• DSG seminar: Inductive-Coinductive Reasoning: Computability and Type Theory, 30.05.2018

    by  • May 24, 2018 • DSG Research Seminars: Logic and Programming Languages

    Speaker: Henning Basold, University of Lyon.

    Title: Inductive-Coinductive Reasoning: Computability and Type Theory

    Location: EM 1.83, 13:15, 30th May.


    Induction and coinduction are well-studied and ubiquitous principles in
    both mathematics and computer science. Many interesting structures and
    properties can be described inductively, coinductively or by a
    combination of both. For this reason, it is beneficial to take
    inductive-coinductive structures serious in logical systems that shall
    be widely applicable. But there is more. Even the basic connectives of
    first-order logic can be described either inductively or coinductively.
    This is sort of folklore, but part of this talk is to develop a theory
    that internalises this correspondence.
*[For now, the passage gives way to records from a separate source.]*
Values estimated by a neural network for known or invented materials

Task: estimate the ML-r2SCAN+rVV10 result for Ba2As7Br in P21/m (at 300 K).
Answer: isotopically pure lattice thermal conductivity 0.7 W/mK

Task: estimate the ML-r²SCAN result for orthorhombic ScGaO₃ in No. 33 (temperature: 300 K).
Answer: isotopically pure lattice thermal conductivity 3 W/mK

Task: estimate the ML-r²SCAN result for KNa2GaO3 in Pnma (at 300 K).
Answer: isotopically pure lattice thermal conductivity 1.6 W/mK

Q: What does ML-r²SCAN give for MgFeS2 in I-42d (at 300 K)?
A: The isotopically pure lattice thermal conductivity is 15 W/mK.

Q: What does ML-r²SCAN give for triclinic AgCu(SO₄)₂ in No. 2 (temperature: 300 K)?
A: The isotopically pure lattice thermal conductivity is 2.1 W/mK.

Q: What does ML-r2SCAN+rVV10 give for ScAgPo2 in P-3m1 (at 300 K)?
A: The isotopically pure lattice thermal conductivity is 0.9 W/mK.

Task: estimate the ML-r2SCAN+U result for rhombohedral GdCrCl₃F₃ in No. 167 (temperature: 300 K).
Answer: isotopically pure lattice thermal conductivity 2.0 W/mK

Task: estimate the ML-r2SCAN+U result for triclinic Ti₂VCr₂SiP₃O₁₈ in No. 2 (temperature: 300 K).
Answer: isotopically pure lattice thermal conductivity 7 W/mK

Q: What does ML-r²SCAN give for monoclinic GeScO₄ in No. 13?
A: The mean κ_lat at 300 K with no phonon–isotope scattering (r2SCAN phonon BTE) is 10 W/mK.

Task: estimate the ML-r2SCAN+rVV10 result for orthorhombic SrDyCuSe₃ in No. 62 (temperature: 300 K).
Answer: isotopically pure lattice thermal conductivity 1.8 W/mK

Task: estimate the ML-r²SCAN result for La2GaScO6 in P21/c (at 300 K).
Answer: isotopically pure lattice thermal conductivity 5 W/mK

Task: estimate the ML-r²SCAN result for triclinic ordered Rb₀.₅Na₃.₅FeN₂ in No. 2 (temperature: 300 K).
Answer: isotopically pure lattice thermal conductivity 1.5 W/mK

Task: estimate the ML-r²SCAN result for Cu2ZnF8 in P21/c (at 300 K).
Answer: isotopically pure lattice thermal conductivity 1.7 W/mK

Task: estimate the ML-r²SCAN result for cubic Ce₃Sb₄ in No. 220 (temperature: 300).
Answer: mean κ_lat at 300 K with no phonon–isotope scattering (r2SCAN phonon BTE) 2.6 W/mK

Task: estimate the ML-r2SCAN+rVV10 result for tetragonal Ti₂Co₂SnTe in No. 122 (temperature: 300 K).
Answer: isotopically pure lattice thermal conductivity 19 W/mK

Task: estimate the ML-r²SCAN result for SrOsO3 in P1 (at 300 K).
Answer: isotopically pure lattice thermal conductivity 4 W/mK

Q: What does ML-r²SCAN give for Er3RhS6 in Pnnm (at 300 K)?
A: The isotopically pure lattice thermal conductivity is 2.5 W/mK.

Task: estimate the ML-r²SCAN result for triclinic CsNaSbClF₆ in No. 2 (temperature: 300 K).
Answer: isotopically pure lattice thermal conductivity 0.5 W/mK

Task: estimate the ML-r²SCAN result for orthorhombic Dy₂TeS₂ in No. 71 (temperature: 300 K).
Answer: isotopically pure lattice thermal conductivity 4 W/mK

Q: What does ML-r²SCAN give for SrZrHf2O7 in C2 (at 300 K)?
A: The isotopically pure lattice thermal conductivity is 2.2 W/mK.

Q: What does ML-r²SCAN give for Ag2CdThS4 in Cm (at 300 K)?
A: The isotopically pure lattice thermal conductivity is 0.7 W/mK.

Q: What does ML-r²SCAN give for monoclinic Sr₃Ga₂AsP₃O₁₆ in No. 3 (temperature: 300 K)?
A: The isotopically pure lattice thermal conductivity is 1.3 W/mK.

Q: What does ML-r2SCAN+rVV10 give for tetragonal BaMg₂Bi₂ in No. 139 (temperature: 300)?
A: The mean κ_lat at 300 K with no phonon–isotope scattering (r2SCAN phonon BTE) is 1.9 W/mK.

Task: estimate the ML-r²SCAN result for monoclinic Mg₃AlN₃ in No. 14.
Answer: mean κ_lat at 300 K with no phonon–isotope scattering (r2SCAN phonon BTE) 7 W/mK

    In this talk, we will first see the prevalence of inductive-coinductive
    reasoning on the example of computability theory. In the second part, we
    will explore a dependent type theory that is purely based on
    inductive-coinductive types. Nonetheless, this type theory subsumes
    first-order (intuitionistic) logic and primitive recursive arithmetic.
    To ensure that the resulting proof system is sound, we show strong
    normalisation for terms of that theory.